By Charles C. W.
Cooke
Friday, March 19,
2021
The first rule of Monopoly Club is that nobody else is allowed to be in Monopoly Club.
How else to understand the growing resistance to Substack — an online service that permits writers to bypass the traditional media and distribute newsletters and articles directly to subscribers — than as white-hot antipathy toward an upstart rival? Over the last few weeks, the eyes of the establishment have been focused on the platform and its renegade users, and, boy, have those eyes found it wanting. Summing up the opprobrium, Dr. Sarah Roberts of UCLA described Substack as “a dangerous threat to traditional news media,” “a threat to journalism,” and “incredibly dangerous and damaging to the fourth estate (journalism),” which she suggested is “one of the few failsafes against anti-democratic maneuvers.” “Please,” Roberts demanded, “do not write for or pay for Substack. I have to say it. I believe it’s dangerous.”
And why is it dangerous? That depends. In Brian Stelter’s “Reliable Sources” newsletter, CNN’s Kerry Flynn proposed recently that Substack is a problem because it provides a living for figures who “attack journalists, or stoke fears about transgender people,” and do so without the type of editorial oversight she’d prefer. In an article from last year, the Columbia Journalism Review complained that Substack’s users are too white, male, and conservative to need such an outlet, because they have already “been well-served by existing media power structure.” And, in a piece published on Substack itself, the baseball writer Craig Calcaterra groused that some of the site’s other users — but not him, of course — are “engaged in some pretty objectionable discourse.”
Which, of course, is the real issue here.

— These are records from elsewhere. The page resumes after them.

Simulation summary

DFT-r2SCAN predicts that the (102) tetragonal La1 N2 Ti1 surface (space group P4/nmm, No. 129) has a surface energy of 1.25 J/m². r2SCAN+rVV10 gives monoclinic Ge1 S1 Te1 (space group P21/c, No. 14) an energy of formation of -0.18 eV per atom. DFT-r2SCAN predicts that Ti4Mn6AlGe (space group P-3m1) has a volume of 14.3 Å³ per atom. DFT-r2SCAN predicts that tetragonal Co1 Sn1 (space group P4/nmm, No. 129) has a net moment of 0.81 μB per atom.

formula	space group	case	method	result	observed
AlIr	R-3m	(11-20) surface, 5.6 Å film	LDA	work function φ 4.84 eV	-
tantalum monocarbide (TaC)	P63mc	(10-10) facet, 14.7 Å thick	PBEsol	work function φ 4.80 eV	TaC (Fm-3m): work function = 3.8 eV
ordered GeS0.5Te0.5	Cm	(010) facet, 6.0 Å thick	PBE	nearest-neighbor distance averaged over all atoms 2.508 Å; film thickness t from the outermost nuclear positions 4.192 Å; smallest interatomic separation 2.225 Å	-
stishovite (SiO2)	P42/mnm	(100) surface, 8.5 Å film	non-SCC DFTB (tight binding)	γ_surf 0.87 J/m^2	SiO2 (phase not stated): mean surface energy = 0.307 J/m² (silica)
Within PBEsol, Ru<sub>2</sub>Co<sub>3</sub>Si<sub>10</sub> [R-3m, rhombohedral] (2.5 GPa) is found to have a cell volume per atom of 13.2 Å³/atom.
Within PET-OMAD-S (machine-learned potential), Na<sub>2</sub>BeGeP<sub>2</sub> [P3m1, trigonal] is found to have a cell volume per atom of 19.4 Å³/atom.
Computed values

* LaMg₈Ca₃ (R3m, no. 160), Cu_Mg defect (site 1 of 4), 1 in 32: r2SCAN electronic DOS in a window of about ±0.4 eV centered on the Fermi energy 0.673 states/eV per atom
* MnFe3PtNi3 (P4mm), (110) surface, 9.2 Å film: r2SCAN work function φ 4.6 eV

First-principles data

We ran DFT-r2SCAN on rock-salt YS (Fm-3m) (+2% uniaxial strain along [110]) and found that its V/N is 21 Å3/atom. When unstrained YS (Fm-3m) is measured, the volume is 20.65 Å³/atom (diffraction).
When zinc-blende AlAs (-3% uniaxial strain along [111], other dimensions held) is calculated with TASK, the m_e* is 0.30 m_e. Measurements on unstrained AlAs (zinc blende, F-43m) find an electron mass of 0.71 m_e (density-of-states).
When zinc-blende CdTe (+0.5% biaxial strain in the (001) plane) is calculated with DFT-PBEsol, the m_e* is 0.05 m_e. Experimentally, unstrained CdTe (zincblende, F-43m) has an electron mass of 0.096 m_e (298 K).
When ZB InP (at 6 GPa) is calculated with DFT-PBEsol, the m_e* is 0.07 m_e. In the lab, InP (zincblende, F-43m) at ambient pressure shows an electron mass of 0.077 m_e (300 K).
| formula | symmetry | case | method | remark | volume [Å³ per atom] | lab value |
|---|---|---|---|---|---|---|
| YInSc₂O₆ | R32 | at 4 GPa | PET-OMat-S (machine-learned potential) | - | 12.4 | - |
| Cu₂InGaO₄ | P-6m2 | +0.75% uniaxial strain along [0001] | PBE | - | 12.8 | - |
| Pt₃Fe | C2/m | - | PBEsol | - | 14.3 | Pt3Fe (Pm-3m): volume 14.42 Å³/atom (diffraction) |
| SiGe | Pmma | - | PBEsol | - | 21.7 | - |
| Ti₃W₃Ir₂ | Pmm2 | - | MACE-MPA-0 (machine-learned potential) | - | 15.4 | - |
| MgCdPb₂O₄ | I4mm | +0.8% biaxial strain in the (001) plane | rVV10 | - | 18.4 | - |
| LaAgOS | P3m1 | at 1.5 GPa | LAK | doubtful: this method may have relaxed the cell to another structure than the given one | 22.6 | LaAgOS (P4/nmm) at ambient pressure: volume 18.53 Å³/atom (diffraction) |
| Hf₃SnO₈ | P-43m | at 5 GPa | LDA | - | 10.4 | - |
| rutile GeO₂ | P4₂/mnm | - | PET-OMat-S (machine-learned potential) | - | 9.8 | volume 9.22 Å³/atom (diffraction) |
| W3Mo2C5 | Cm | -0.75% biaxial strain in the (100) plane | PBEsol | - | 10.2 | - |
| InAlPAs | P3m1 | - | r2SCAN | - | 24.3 | - |
| Sc₃In₂AlN₆ | C2/m | -1.5% biaxial strain in the (001) plane | PET-OMat-S (machine-learned potential) | - | 11.3 | - |
| cubic perovskite SrVO₃ | - | - | PET-OMat-S (machine-learned potential) | - | 12.0 | volume 11.33 Å³/atom (diffraction) |
| TlGaSeTe | P4mm | - | PBEsol | - | 25.3 | - |
| Ni₈GeSi₇ | Pm | - | MACE-MPA-0 (machine-learned potential) | - | 12.3 | - |
| Cu₂F₃ | R-3c | - | PBEsol | - | 11.5 | - |
| Fe₃CoPt₃Ni₅ | Pmm2 | +1% biaxial strain in the (001) plane | PET-OMat-S (machine-learned potential) | - | 12.5 | - |
| SrBaHf₂O₆ | Fm-3m | - | PBEsol | - | 14.0 | - |
| GaSc₃O₆ | R3 | +0.5% biaxial strain in the (0001) plane | PBEsol | - | 11.2 | - |
| wurtzite AlSb | P6₃mc | - | PBE | - | 30.1 | AlSb (F-43m): volume 28.86 Å³/atom (diffraction) |
| NbC | P-6m2 | - | PET-MAD-S 1.6 (machine-learned potential) | - | 11.7 | NbC (Fm-3m): volume 11.16 Å³/atom (diffraction) |
| HfTiN₂O | Cm | - | PBEsol | - | 10.7 | - |
| MnGaAl₃O₇ | Cmme | - | PBE+U | - | 12.4 | - |
| TiNb | I4₁/amd | - | PBEsol | - | 16.9 | - |
| Ge3Ga2Te6 | R3m | -2% biaxial strain in the (0001) plane | vdW-DF-cx | - | 27.1 | - |
| layered LiCoO₂ | - | -1% biaxial strain in the (11-20) plane | PBEsol | - | 7.8 | unstrained LiCoO2 (R-3m): volume 8.04 Å³/atom (298 K, diffraction) |
| MgZn2O3 | P3m1 | +0.75% biaxial strain in the (10-10) plane | PET-OMat-S (machine-learned potential) | - | 12.4 | - |
| BiNbSe₄ | Cmmm | - | PBEsol | - | 27.5 | - |
| Nb₃ZrO₈ | Cmmm | +3.6% biaxial strain in the (010) plane | r2SCAN | - | 10.9 | - |
| Au₃NbSe₄ | P-43m | - | PBE+D3(BJ)-ATM | - | 27.1 | - |
| TaNbN₂ | P-6m2 | - | LDA | - | 10.4 | - |
| cubic perovskite PbTiO₃ | - | - | PBE | - | 12.5 | PbTiO3 (P4mm): volume 12.68 Å³/atom (298 K, diffraction) |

First-principles data

Hf3ZrNb2V2N8 (P1) / HSE06 (remark: doubtful: the cells may differ in a second way, such as a distortion that only some of them made, so their differences needn't come from the stated change) / formation energy referenced to the Cm phases of Hf2NbVN4 and Zr2NbVN4: -7.194 meV per atom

DFT results

Calculations on the 24 Ga atoms in InGaZnO4 quenched into the amorphous state at 3 K ps⁻¹ (undefected host, quenched structure no. 1) with r2SCAN (remark: not checked against measurements; a learned potential made the glass) yield a standard deviation of the initial-state Ga 1s core-level shift across atoms of 0.16 eV, a most negative initial-state Ga 1s XPS chemical shift from the mean binding energy of -0.33 eV and a max. initial-state Ga 1s BE shift (vs. the mean of these Ga atoms) of 0.32 eV.
Calculations on the 16 Ga atoms in amorphous oxide with a metal composition of In:Ga:Zn = 4:2:3 (undefected host, quenched structure no. 1) with r2SCAN (remark: not checked against measurements; a learned potential made the glass) yield a standard deviation of the initial-state Ga 1s core-level shift across atoms of 0.18 eV, a most negative initial-state Ga 1s XPS chemical shift from the mean binding energy of -0.34 eV and a max. initial-state Ga 1s BE shift (vs. the mean of these Ga atoms) of 0.27 eV.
{"compound": "NbWS4", "space_group": "P-6m2", "system": "P substituting for S (next to 3 W), 1 in 16", "method": "PBE+D3(BJ)", "remark": "doubtful", "average DOS within approximately ±0.4 eV of the Fermi level [states/eV per atom]": 0.467}
{"compound": "orthorhombic NbN (niobium mononitride)", "space_group": "Amm2, orthorhombic", "system": "Ta_Nb defect, -1.2% equibiaxial strain parallel to (10-10), Ta doping level 12.5%", "method": "DFT (PBE)", "average DOS within approximately ±0.4 eV of the Fermi level [states/eV per atom]": 0.124}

Calculations on interstitial H next to interstitial H (Hᵢ–Hᵢ) in rutile titanium(IV) oxide (charge +1, spin 1/2, about C1 symmetry, nucleus: Ti with 6 O at 1.87 to 2.03 Å, 2.87 Å from the atom with the most spin) with r²SCAN on HSE06 geometries (remark: hardly checked against measurements for such a metal; this charge is never the stable one; the orbital term is left out, and may be large; in a test radical the isotropic part was over 25% off the all-electron value) yield an anisotropic HFCC b(⁴⁷Ti) in A∥ = A_iso + 2b of -1.49 MHz.
Calculations on a Ti substitutional on Zr (TiZr) in monoclinic zirconium(IV) oxide [No. 14] (charge +1, spin 1/2, about C1 symmetry, nucleus: Ti with 7 O at 1.86 to 2.29 Å, part of the defect, 2.07 Å from the atom with the most spin) with hybrid DFT (HSE06) (remark: transition-metal guests' couplings missed their lab check; a lower, rearranged state exists; the orbital term is left out, and may be large) yield an anisotropic HFCC b(⁴⁷Ti) in A∥ = A_iso + 2b of -0.26 MHz.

Crystal, Symmetry, System, Method, Surface energy per unit area [J/m2]
wolframite-type MoNiO₄, "P2/c, no. 13", (120) surface, r²SCAN, 0.9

Simulation summary

According to HISS, Be2Zn2STe3 in Pmm2 has a bulk modulus B0 of 63 GPa.
At the PET-OMat-S (machine-learned potential) level, AuSnSb2 in Cmmm shows a bulk modulus B0 of 54 GPa.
a-InGaZnO4, O atom (bonded to 3 In and 1 Ga; 2.70 Å from the defect) at interstitial H (charge -1; as a hydroxyl; nearest metals Ga at 2.3 Å, Ga at 2.4 Å, Ga at 2.7 Å, Zn at 2.7 Å and Zn at 2.7 Å) by HSE06 on r2SCAN geometries (remark: such values missed their lab check; a learned potential made the glass; the structure isn't a minimum in HSE06; it may ionize in a larger cell; metals trap two of the electrons, and in HSE06 such forms are almost never as stable as charge +1; includes a lasting rearrangement of the glass) → ¹⁷O quadrupolar coupling constant C_Q -2.22 MHz
amorphous InGaZnO_x (In/Ga/Zn molar ratio 2/1/1), O atom (bonded to 3 In and 1 Ga at 1.97 to 2.22 Å), defect-free quenched configuration #6 by HSE06 on r2SCAN geometries (remark: such values missed their lab check; a learned potential made the glass) → ¹⁷O quadrupolar coupling constant C_Q 3.69 MHz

compound	space group	system	theory	remark	result	experiment
antifluorite magnesium plumbide	-	-	r2SCAN	-	average volume per atom 26.5 Å³ per atom	volume 26.62 Å³/atom (diffraction)
α-VIr	-	-	PBEsol	-	magnetic moment per atom 0.00 μ_B/atom	-
orthorhombic neodymium gallate	-	-	r2SCAN+rVV10	without LO-TO splitting	top zone-centre optical mode 707 cm^-1	-
chalcopyrite copper gallium sulfide	-	structure relaxed at the r²SCAN level	DD-RSH-CAM with spin-orbit coupling	-	computed direct band gap 2.76 eV	band gap 2.4 eV (chalcopyrite)
BaV6O11	P6_3/mmc, No. 194	-	HSE06	-	V spin moment 1.53 μ_B	-
MnV2O4	Fd-3m, No. 227	-	PBE+D3	D3 may have made this false	elastic modulus C33 223 GPa; elastic modulus C44 43.7 GPa; elastic modulus C66 43.7 GPa	-
B2 YMg	Pm-3m, No. 221	-	revTPSS	-	bulk modulus K 43 GPa	bulk modulus 42 GPa (Voigt average from measured stiffnesses)
LiCaAlF6	P-31c	-	PBE+D3	-	elastic modulus C33 106 GPa; elastic modulus C44 49.8 GPa; elastic modulus C66 37.2 GPa	-
bismuthinite (Bi2S3)	Pnma	-	PBE	the highest polar mode's	TO phonon frequency at Γ 288 cm^-1	-
C-type gadolinia	-	-	HSEsol	-	average volume per atom 15.4 Å³ per atom	volume 15.70 Å³/atom (diffraction)
chalcopyrite copper indium telluride	-	geometry optimized at the r²SCAN+rVV10 level	CAM-B3LYP	-	computed E_g 3.28 eV	band gap 0.97 eV (single crystal, 293 K, absorption edge from transmission and reflection)
rhodium silicide	P2_1/c, No. 14	-	LAK	-	average volume per atom 13.5 Å³ per atom	volume 13.04 Å³/atom (diffraction)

Computed values

Formula	Space group	Method	Maximum magnetic moment on an individual atom [μB]	μ0M [T]	Fermi-level spin polarization magnitude [%]	Energy gain of the FM state over the most stable alternative spin configuration [meV per magnetic atom]
Ba2NbO4	I4/mmm	r²SCAN	0.26	0.00	0.00	-10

First-principles data

According to DFT-PBE, Sn3Ga2In [I-4m2] (remark: doubtful: the cell and its end members may not have kept one structure) has a mixing energy relative to GaSn and InSn in the I-4m2 structure of 12.8 meV atom⁻¹.

At the DFT-PBE level, In2GaSn3 [I-4m2] (remark: doubtful: the cell and its end members may not have kept one structure) shows a mixing energy relative to GaSn and InSn in the I-4m2 structure of 10.81 meV atom⁻¹.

Calculated properties

Within r2SCAN ΔSCF on r2SCAN+rVV10 geometries, a C atom (bonded to H, 2 C and Mg; one of 6 alike) of intact adsorbed MgCp2 on amorphous SiO2 with a surface OH density of 4.1 nm⁻² (coverage 0.69 per nm²) (remark: not checked against measurements; one small patch, and a learned potential made the glass; the surface is metastable, as it has a lower form; partly dissociated, with a bond stretched by over 18%) is found to have a core-level C 1s binding-energy shift (relative to C bonded to H, 2 C and Mg in gaseous MgCp2) of -1.16 eV, an initial-state part of the C 1s shift (relative to C bonded to H, 2 C and Mg in gaseous MgCp2) of -0.38 eV and a final-state (screening) part of the C 1s shift (relative to C bonded to H, 2 C and Mg in gaseous MgCp2) of -0.78 eV.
Simulation summary

| Compound | Functional | Result |
|---|---|---|
| ZrRu on top of AlN(0001) | DFT (r2SCAN) | interface energy 2.52 J/m² |
| TiN on InGaP2(110) | DFT (r2SCAN) | interface energy 1.60 J/m² |
| gold–cobalt interface | DFT (r2SCAN) | interface energy 0.851 J/m²; work of separation 2.425 J/m² |
| La on top of AlGaN₂(101̄0) | DFT (r2SCAN) | interface energy -0.80 J/m² |
| YGa₂ on top of Ge(111) | DFT (r2SCAN) | interface energy 0.08 J/m² |
| Nb₃Ir on top of Si(111) | DFT (r2SCAN) | interface energy 0.17 J/m² |
| V₃B₂ on top of AlGaAs₂(001) | DFT (r2SCAN) | interface energy 1.21 J/m² |
| Zr3Au on O-terminated diamond(111) | DFT (r2SCAN) | interface energy -5.39 J/m² |
| Hf₂Pd on top of 4H-SiC(0001̄) | DFT (r2SCAN) | interface energy 1.20 J/m² |
| V₃Si on top of GaSb(001) | DFT (r2SCAN) | interface energy 1.33 J/m² |
| TiN on top of InP(001) | DFT (r2SCAN) | interface energy 1.42 J/m² |
| ZrSi2 on Si(001) | DFT (r2SCAN) | interface energy 0.97 J/m² |
| Y₃Si₅ on top of Ga₂AsP(001) | DFT (r2SCAN) | interface energy -0.15 J/m² |
| RuZn₃ on top of CdZnTe₂(001) | DFT (r2SCAN) | interface energy 0.84 J/m² |
| Ho on α-Ga2O3(11-20) | DFT (r2SCAN) | interface energy -8.70 J/m² |
| V₃Pd on top of GaP(110) | DFT (r2SCAN) | interface energy 0.48 J/m² |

First-principles data

HSE06 predicts that a neutral Hf-site vacancy (6-fold site) in Hf3AlC2 MAX phase (supercell size: 36 atoms) has a density of states within about 0.4 eV of the Fermi energy of 0.195 states/eV per atom.
GGA-PBEsol predicts that a neutral Nb-site vacancy in Ba2GaNbO6 (P4/mmm) (supercell size: 40 atoms) has a computed widest band gap in the vicinity of the Fermi level of 2.330 eV and a computed gap between the highest occupied and lowest unoccupied levels of 0.000 eV.
vdW-DF-C09 gives Hf7C2N5 (I4/mmm) a density of states within about 0.4 eV of the Fermi energy of 0.242 states/eV per atom.
r²SCAN gives Pt at the Au position (next to 12 Pd) in Pd8Au3 (C2/m) (1 out of 9) a density of states within about 0.4 eV of the Fermi energy of 1.394 states/eV per atom.
GGA-PBEsol gives a neutral W-site vacancy in WCl4 (C2/m) (40-atom simulation cell, Cl-rich chemical potentials) (remark: doubtful: it includes the strain energy of another functional's geometry) a ΔEf of -0.78 eV.
HSE06 predicts that the (10-10) facet of Sc3Pd2Ni (P-3m1) (7.9-Å-thick slab) has a density of states within about 0.2 eV of the Fermi energy of 0.666 states/eV per atom.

Judging by the panicked language that they so often use to describe the industry’s parvenus, traditional media figures seem to be horrified by the mere existence of venues over which they are unable to exert control. Tali Arbel, an AP tech writer, worried earlier this year that “Apple and Google” had “left open a major loophole” for unapproved speech: “Podcasts.” (Just wait until Arbel finds out about bars!) Writing last month about the voice-chat app Clubhouse, the New York Times’s digital-gossip columnist Taylor Lorenz fretted wildly about its “freewheeling and unpredictable” nature, which Lorenz complained, was leading to users having “unconstrained” and “unfettered conversations.” At Poynter, meanwhile, Cristina Tardáguila and Harrison Mantas griped that, because Clubhouse does not keep recordings for their benefit, “there’s no path to accountability” and “no way to prove that someone said anything controversial at all.”
Which forces one to ask: “Accountability” to whom? I am sure that Cristina Tardáguila and Harrison Mantas are nice enough people, but, as a private citizen who may or may not choose to use a given tech product, I owe them precisely nothing. At times, listening to our self-appointed arbiters of acceptable speech agonize over the behavior of people with whom they have no meaningful connection can be a little bit like listening to old-school Soviet commissars trying to work out how and where the peasants keep meeting in secret — and what they are talking about when they do. There is a great deal to like about having a free press, and there is a great deal to like about the constitutional guarantees that keep it in business. And yet one cannot help but notice that many within its ranks see their institution less as one of the numerous that is protected by the First Amendment, and more as an anointed caste in possession of a unique mandate. All hail the Newspaper Man’s Burden!
Critics of the censorious manner in which America’s large corporations have begun so habitually to behave are often told that, if they wish to effect change, they should “build their own” outlets. And so they should. But one might be forgiven for suspecting that the purveyors of this advice are not entirely on the level, given that, when such services do hit the market, the same people immediately rush to marginalize them. Consider, by way of sterling example, the pernicious behavior of CNN’s Oliver Darcy — a man who ostensibly “covers” the media beat for his network, but, in practice, is paid to damage his employer’s competition. Like a turn-of-the-century oil baron complaining mawkishly that his adversaries’ rigs are unsafe, Darcy spends his days engaging in “analyses” of CNN’s rivals as a pretext for recommending they should be deplatformed. Not since the days of Baptists and Bootleggers has rank self-interest been so easily or enthusiastically characterized as altruistic virtue.
And so it has come to pass that, each and every time a new outlet pops up, the old guard tries promptly to strike it down. Information is power, those that provide information are powerful, and powerful people rarely relinquish their positions without a fight. Survey the last few decades and you will notice that, while the objections to innovation may vary, the message is always at heart the same. The old is good, the new is bad, those guys are too risky, listen to us instead.